DIRECTIONS. According to the text on the tunneling of wave packets and Fermi surface disturbances, at which turning point does the transmitted packet emerge at $t=0$?

In general, part of the wave packet is transmitted --- it tunnels through
the barrier.
This part of the wave function can also be described in phase
space by noting that after the particle arrives at
$(-a,p)$ on the left
it instantaneously jumps to $(+a, p)$
on the right and continues out
along the $p>0, x>0$ branch ({\it cf.} Ref.~\refmark{\francis}).
That is, the transmitted packet emerges at the right-hand turning point
at $t=0$, just as the incident packet hits, and its peak follows the
classical trajectory along the right-hand branch.

How does the jump take place?
In phase space the particle simply continues along its classical curve
$p^2 = 2(E-V(x))$
where in order to get from one classical turning point ($x=-a$)
to the other ($x=+a$)
the momentum~$p$ becomes imaginary.
The tunneling factor of the time-independent wave function is
given by integrating $\exp(i\int p\,\D x)$ along this trajectory.
One can also describe
the tunneling in time-dependent language by saying that the particle evolves
in Euclidean time between the turning points.

Now we see how to generalize Polchinski's time-dependent
scattering-type solutions to tunneling.
The state is a collection of free particles inside the Fermi surface,
each moving along a classical trajectory.
If these particles tunnel --- time becoming Euclidean ---
eqs.~$\evolution$
 still describes a classical solution and stationary point of the action;
and the solution of highest symmetry is the minimum of the action.



\section{Evaluating the action}

To describe this instanton in more detail,
we introduce a symmetric disturbance, a surface
profile $a(\sigma) = a(-\sigma)$ where $1-a$ is peaked around $\sigma=0$
and is positive.
This is a bump on the static tachyon background.
It evolves
according to Eq.~$\evolution$ until it hits
the classical turning point at time
$t=0$, whereupon time is rotated, $t\to -i\tau$, and
it evolves in Euclidean time
until the disturbance emerges on the right hand side, and thence out to
$x=+\infty$.

GIVEN DATA.

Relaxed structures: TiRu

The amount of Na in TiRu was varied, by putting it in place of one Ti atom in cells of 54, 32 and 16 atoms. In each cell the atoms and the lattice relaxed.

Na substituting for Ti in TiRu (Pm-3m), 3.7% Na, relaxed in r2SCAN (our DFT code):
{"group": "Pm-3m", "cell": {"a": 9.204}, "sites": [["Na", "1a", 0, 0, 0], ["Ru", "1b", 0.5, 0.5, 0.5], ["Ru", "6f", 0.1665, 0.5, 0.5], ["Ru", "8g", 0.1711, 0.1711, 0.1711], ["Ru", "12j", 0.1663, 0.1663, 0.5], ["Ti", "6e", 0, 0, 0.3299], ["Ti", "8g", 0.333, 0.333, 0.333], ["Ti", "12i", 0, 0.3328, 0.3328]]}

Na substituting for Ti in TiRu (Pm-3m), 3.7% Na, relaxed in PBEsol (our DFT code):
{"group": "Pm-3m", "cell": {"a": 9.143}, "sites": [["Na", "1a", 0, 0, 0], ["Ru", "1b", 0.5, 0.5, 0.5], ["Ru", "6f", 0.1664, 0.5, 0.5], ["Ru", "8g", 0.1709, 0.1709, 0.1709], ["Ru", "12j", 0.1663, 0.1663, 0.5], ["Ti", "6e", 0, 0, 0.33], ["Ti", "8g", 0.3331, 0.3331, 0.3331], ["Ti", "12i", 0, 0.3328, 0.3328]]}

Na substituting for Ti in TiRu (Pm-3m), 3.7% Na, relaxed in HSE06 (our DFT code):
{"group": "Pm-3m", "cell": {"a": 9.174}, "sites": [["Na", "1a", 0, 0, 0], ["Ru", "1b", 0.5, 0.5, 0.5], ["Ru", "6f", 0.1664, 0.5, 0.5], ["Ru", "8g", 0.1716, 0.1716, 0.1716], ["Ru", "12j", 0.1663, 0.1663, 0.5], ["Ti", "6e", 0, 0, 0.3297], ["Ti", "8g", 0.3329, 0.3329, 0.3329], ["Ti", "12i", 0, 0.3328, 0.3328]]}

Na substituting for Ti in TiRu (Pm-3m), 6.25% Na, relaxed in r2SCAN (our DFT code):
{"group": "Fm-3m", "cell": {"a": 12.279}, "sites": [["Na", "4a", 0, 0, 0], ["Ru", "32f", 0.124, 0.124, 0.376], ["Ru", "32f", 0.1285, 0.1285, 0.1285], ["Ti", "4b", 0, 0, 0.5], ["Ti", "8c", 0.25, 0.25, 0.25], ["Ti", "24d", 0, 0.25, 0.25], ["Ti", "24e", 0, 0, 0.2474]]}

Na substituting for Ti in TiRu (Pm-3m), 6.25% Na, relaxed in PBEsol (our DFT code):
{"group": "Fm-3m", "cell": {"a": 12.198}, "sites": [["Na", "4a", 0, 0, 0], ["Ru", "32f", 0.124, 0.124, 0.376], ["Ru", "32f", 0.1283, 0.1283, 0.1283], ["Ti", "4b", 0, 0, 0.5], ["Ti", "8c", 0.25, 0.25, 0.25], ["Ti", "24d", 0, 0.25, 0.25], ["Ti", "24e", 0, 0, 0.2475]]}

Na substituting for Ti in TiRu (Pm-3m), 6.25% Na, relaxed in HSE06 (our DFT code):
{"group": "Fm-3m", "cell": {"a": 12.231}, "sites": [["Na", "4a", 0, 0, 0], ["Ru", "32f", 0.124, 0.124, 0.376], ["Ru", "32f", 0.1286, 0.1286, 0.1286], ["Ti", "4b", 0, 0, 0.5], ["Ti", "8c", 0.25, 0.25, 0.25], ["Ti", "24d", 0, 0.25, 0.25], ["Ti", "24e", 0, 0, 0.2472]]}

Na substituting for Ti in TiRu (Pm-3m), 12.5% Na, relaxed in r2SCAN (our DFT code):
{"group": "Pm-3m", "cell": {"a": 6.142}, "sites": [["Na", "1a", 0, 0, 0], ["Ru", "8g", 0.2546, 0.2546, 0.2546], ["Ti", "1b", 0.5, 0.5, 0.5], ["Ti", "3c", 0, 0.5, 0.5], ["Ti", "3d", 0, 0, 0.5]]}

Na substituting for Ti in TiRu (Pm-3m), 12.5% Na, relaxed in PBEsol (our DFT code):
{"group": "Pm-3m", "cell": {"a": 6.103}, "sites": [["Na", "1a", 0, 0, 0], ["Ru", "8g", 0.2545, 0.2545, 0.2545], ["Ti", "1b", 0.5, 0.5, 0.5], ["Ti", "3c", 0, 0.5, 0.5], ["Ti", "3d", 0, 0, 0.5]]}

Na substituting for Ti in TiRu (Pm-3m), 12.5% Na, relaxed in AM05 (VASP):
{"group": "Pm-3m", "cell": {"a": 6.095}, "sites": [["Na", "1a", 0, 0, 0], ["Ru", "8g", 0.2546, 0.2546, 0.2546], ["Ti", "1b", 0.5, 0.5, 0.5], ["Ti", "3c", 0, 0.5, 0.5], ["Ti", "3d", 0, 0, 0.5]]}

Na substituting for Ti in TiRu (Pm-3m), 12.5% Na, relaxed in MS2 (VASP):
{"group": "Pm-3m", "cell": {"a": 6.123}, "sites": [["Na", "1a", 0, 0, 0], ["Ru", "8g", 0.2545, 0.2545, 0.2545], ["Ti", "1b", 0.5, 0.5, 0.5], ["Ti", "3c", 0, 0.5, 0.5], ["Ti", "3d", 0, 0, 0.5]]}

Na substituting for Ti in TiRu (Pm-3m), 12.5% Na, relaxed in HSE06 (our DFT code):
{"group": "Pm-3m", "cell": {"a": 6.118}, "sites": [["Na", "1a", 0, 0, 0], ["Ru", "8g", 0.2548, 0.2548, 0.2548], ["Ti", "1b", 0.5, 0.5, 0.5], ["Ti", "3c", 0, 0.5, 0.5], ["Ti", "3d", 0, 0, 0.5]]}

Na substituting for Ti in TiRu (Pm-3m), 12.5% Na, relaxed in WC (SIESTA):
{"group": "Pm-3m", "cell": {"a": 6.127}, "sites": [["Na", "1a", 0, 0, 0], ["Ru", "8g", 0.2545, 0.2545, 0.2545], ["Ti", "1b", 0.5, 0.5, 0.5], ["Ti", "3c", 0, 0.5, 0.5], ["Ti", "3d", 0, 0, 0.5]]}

==

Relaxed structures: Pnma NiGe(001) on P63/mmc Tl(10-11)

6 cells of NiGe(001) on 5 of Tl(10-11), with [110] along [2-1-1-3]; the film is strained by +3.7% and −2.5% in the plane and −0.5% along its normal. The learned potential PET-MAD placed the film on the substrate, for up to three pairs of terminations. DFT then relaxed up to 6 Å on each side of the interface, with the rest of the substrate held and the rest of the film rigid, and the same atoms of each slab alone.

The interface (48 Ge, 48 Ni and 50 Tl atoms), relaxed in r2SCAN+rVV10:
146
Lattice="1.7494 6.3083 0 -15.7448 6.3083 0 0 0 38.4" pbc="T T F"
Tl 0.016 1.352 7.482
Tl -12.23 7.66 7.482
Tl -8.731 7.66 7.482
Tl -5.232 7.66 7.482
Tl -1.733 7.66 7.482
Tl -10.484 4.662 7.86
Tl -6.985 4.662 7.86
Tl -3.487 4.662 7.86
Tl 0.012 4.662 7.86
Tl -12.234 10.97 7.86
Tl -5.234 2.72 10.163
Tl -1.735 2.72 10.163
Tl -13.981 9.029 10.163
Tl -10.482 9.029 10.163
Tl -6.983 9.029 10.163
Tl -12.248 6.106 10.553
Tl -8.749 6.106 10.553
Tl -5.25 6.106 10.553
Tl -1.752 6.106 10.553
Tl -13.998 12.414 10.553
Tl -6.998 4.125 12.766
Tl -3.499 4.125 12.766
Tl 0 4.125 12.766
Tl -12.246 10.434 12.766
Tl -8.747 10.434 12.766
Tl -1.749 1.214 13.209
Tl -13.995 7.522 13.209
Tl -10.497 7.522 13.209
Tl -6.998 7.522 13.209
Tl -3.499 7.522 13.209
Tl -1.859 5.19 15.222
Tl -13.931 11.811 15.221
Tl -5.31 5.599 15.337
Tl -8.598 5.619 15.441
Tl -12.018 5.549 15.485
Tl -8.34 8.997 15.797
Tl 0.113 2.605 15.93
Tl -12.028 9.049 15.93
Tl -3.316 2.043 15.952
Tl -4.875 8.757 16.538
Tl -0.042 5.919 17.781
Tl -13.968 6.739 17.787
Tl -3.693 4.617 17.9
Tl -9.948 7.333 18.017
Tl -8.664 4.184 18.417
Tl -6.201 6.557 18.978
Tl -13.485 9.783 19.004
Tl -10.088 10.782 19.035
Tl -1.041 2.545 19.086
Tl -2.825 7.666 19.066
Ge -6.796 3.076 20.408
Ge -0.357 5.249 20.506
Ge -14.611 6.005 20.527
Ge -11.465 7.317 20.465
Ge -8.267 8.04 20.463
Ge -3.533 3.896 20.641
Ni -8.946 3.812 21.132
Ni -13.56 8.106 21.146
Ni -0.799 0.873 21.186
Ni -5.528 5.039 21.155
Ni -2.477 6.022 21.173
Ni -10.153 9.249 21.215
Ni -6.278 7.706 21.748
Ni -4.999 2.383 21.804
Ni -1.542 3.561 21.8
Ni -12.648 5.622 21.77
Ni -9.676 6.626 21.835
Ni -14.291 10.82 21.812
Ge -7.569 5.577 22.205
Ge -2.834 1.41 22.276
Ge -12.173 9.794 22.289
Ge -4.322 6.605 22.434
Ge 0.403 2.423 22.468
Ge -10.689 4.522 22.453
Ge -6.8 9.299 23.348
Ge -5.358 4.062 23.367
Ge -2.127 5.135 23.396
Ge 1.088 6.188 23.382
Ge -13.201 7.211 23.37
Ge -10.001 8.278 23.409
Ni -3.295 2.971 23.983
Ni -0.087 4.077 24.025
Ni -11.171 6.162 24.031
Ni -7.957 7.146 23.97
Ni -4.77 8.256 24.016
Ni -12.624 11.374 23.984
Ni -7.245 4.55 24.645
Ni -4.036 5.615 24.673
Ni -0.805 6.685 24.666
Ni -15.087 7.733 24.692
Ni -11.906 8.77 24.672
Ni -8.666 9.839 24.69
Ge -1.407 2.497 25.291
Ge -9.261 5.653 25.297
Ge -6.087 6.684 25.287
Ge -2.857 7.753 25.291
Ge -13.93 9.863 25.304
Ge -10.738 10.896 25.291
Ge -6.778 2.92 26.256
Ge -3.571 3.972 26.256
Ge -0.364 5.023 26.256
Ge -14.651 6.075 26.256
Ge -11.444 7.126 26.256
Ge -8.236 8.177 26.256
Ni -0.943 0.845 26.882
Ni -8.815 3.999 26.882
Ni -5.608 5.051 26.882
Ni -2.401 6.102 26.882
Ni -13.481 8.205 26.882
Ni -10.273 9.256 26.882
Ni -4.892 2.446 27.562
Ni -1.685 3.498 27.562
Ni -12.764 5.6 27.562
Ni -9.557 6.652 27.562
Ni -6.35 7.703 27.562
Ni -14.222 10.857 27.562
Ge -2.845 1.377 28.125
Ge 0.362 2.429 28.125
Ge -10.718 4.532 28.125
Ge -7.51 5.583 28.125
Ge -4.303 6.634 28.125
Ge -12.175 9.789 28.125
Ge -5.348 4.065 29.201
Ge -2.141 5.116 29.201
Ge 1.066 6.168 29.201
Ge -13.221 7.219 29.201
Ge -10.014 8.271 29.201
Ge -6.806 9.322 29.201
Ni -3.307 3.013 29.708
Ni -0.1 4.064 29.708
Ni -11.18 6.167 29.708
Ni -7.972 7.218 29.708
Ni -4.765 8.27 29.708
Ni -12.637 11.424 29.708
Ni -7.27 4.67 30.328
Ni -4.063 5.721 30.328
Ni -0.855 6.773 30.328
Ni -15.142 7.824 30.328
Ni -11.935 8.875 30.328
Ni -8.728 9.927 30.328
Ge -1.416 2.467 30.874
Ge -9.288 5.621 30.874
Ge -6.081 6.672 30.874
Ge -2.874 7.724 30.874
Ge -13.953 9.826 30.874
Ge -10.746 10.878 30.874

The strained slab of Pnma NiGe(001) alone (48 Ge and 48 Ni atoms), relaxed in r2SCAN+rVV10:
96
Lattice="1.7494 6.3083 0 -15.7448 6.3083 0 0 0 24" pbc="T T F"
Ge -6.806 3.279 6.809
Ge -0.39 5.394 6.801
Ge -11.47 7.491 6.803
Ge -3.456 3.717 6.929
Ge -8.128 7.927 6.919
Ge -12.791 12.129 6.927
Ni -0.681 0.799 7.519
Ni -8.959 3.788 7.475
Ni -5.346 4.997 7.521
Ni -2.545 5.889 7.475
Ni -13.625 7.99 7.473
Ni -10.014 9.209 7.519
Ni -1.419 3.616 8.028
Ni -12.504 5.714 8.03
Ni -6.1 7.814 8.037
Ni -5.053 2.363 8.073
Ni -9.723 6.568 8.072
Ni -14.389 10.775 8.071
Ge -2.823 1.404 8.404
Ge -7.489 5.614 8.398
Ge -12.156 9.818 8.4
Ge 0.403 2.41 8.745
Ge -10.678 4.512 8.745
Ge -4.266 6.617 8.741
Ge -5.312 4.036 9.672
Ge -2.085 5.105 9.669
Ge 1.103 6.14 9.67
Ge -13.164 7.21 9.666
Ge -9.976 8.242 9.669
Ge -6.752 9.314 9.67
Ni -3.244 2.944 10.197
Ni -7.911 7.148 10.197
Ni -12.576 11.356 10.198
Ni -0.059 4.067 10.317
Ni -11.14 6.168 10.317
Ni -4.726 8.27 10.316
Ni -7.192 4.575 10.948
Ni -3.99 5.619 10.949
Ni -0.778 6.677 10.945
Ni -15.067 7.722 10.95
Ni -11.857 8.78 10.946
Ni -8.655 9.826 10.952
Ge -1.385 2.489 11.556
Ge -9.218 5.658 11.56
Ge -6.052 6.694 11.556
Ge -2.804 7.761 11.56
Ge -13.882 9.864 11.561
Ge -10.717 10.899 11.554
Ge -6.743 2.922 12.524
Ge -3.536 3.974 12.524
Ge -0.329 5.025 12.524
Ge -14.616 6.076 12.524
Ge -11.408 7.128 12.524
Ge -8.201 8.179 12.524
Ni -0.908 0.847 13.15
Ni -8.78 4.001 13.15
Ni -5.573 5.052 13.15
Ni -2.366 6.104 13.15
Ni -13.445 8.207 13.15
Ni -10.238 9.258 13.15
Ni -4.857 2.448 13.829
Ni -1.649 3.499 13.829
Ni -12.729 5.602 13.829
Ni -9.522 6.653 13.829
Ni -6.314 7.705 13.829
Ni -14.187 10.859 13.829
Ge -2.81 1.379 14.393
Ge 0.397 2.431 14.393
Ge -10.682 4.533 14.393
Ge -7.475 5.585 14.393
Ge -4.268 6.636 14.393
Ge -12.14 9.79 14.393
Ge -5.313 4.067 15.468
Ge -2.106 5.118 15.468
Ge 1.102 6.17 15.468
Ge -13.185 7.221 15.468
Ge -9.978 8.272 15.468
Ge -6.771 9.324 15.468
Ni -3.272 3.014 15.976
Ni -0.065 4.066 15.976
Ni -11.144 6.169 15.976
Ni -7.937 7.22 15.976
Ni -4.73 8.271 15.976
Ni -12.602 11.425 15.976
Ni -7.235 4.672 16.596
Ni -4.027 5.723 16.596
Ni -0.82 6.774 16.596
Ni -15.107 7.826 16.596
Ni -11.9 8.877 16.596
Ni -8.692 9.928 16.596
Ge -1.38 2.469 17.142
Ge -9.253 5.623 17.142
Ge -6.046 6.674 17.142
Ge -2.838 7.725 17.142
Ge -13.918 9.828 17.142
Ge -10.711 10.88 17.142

RESULT OF THE EXERCISE. It emerges at the right-hand turning point.